The data seems to tell the story: only the wealthiest 2 percent of
taxpayers in the United States are potentially subject to estate taxes
-- fewer than 50,000 out of a population of over 230 million. Half of
the revenue collected annually comes from just 3,000 people with
taxable estates above $5 million. The first $1.35 million of net worth
is exempt from Federal estate taxation, with a rate of 43 percent on
the marginal net worth over $1.35 million up to $3 million, and 55
percent above $3 million.
Farmers are able to pass on a $4.1 million farm to heirs without
paying an estate tax (provided the estate is utilized as a working
farm for at least 10 years). The reality is that only absentee owners
of farmland and farms, whose estates include farms but also include
assets worth millions more, ostensibly fall within the reach of the
estate tax.

SET OF TASKS:
[a] According to the text on estate taxes, what rate applies to marginal net worth above $3 million?
[b] What is it about the estates of absentee owners that, in the text on estate taxes, ostensibly places them within the reach of the tax, while farmers can pass on a $4.1 million farm without paying it? Explain in one to three sentences.

RECORDS SUPPLIED:
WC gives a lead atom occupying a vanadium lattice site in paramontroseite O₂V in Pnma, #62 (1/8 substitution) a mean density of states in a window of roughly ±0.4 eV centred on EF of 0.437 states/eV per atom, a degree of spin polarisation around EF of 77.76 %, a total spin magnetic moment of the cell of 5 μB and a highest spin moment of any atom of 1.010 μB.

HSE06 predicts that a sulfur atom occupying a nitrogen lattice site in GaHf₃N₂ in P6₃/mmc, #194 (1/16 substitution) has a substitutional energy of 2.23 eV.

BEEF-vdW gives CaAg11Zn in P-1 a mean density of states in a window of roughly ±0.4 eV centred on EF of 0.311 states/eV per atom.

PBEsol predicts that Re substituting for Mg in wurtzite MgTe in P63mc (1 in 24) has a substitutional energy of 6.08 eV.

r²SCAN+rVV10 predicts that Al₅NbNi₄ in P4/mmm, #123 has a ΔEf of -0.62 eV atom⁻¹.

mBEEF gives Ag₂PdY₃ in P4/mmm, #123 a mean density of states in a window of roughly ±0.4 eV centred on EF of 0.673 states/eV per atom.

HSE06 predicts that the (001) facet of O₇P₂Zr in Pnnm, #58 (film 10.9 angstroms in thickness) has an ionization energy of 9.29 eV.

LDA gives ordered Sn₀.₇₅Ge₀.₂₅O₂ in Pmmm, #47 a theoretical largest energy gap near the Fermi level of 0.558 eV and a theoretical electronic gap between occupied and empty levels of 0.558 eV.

RESULTS:
[a] 55 percent.

[b] The estates of absentee owners include farms but also assets worth millions more. Farmers can pass on a $4.1 million farm to heirs without paying an estate tax, provided the estate is utilized as a working farm for at least 10 years.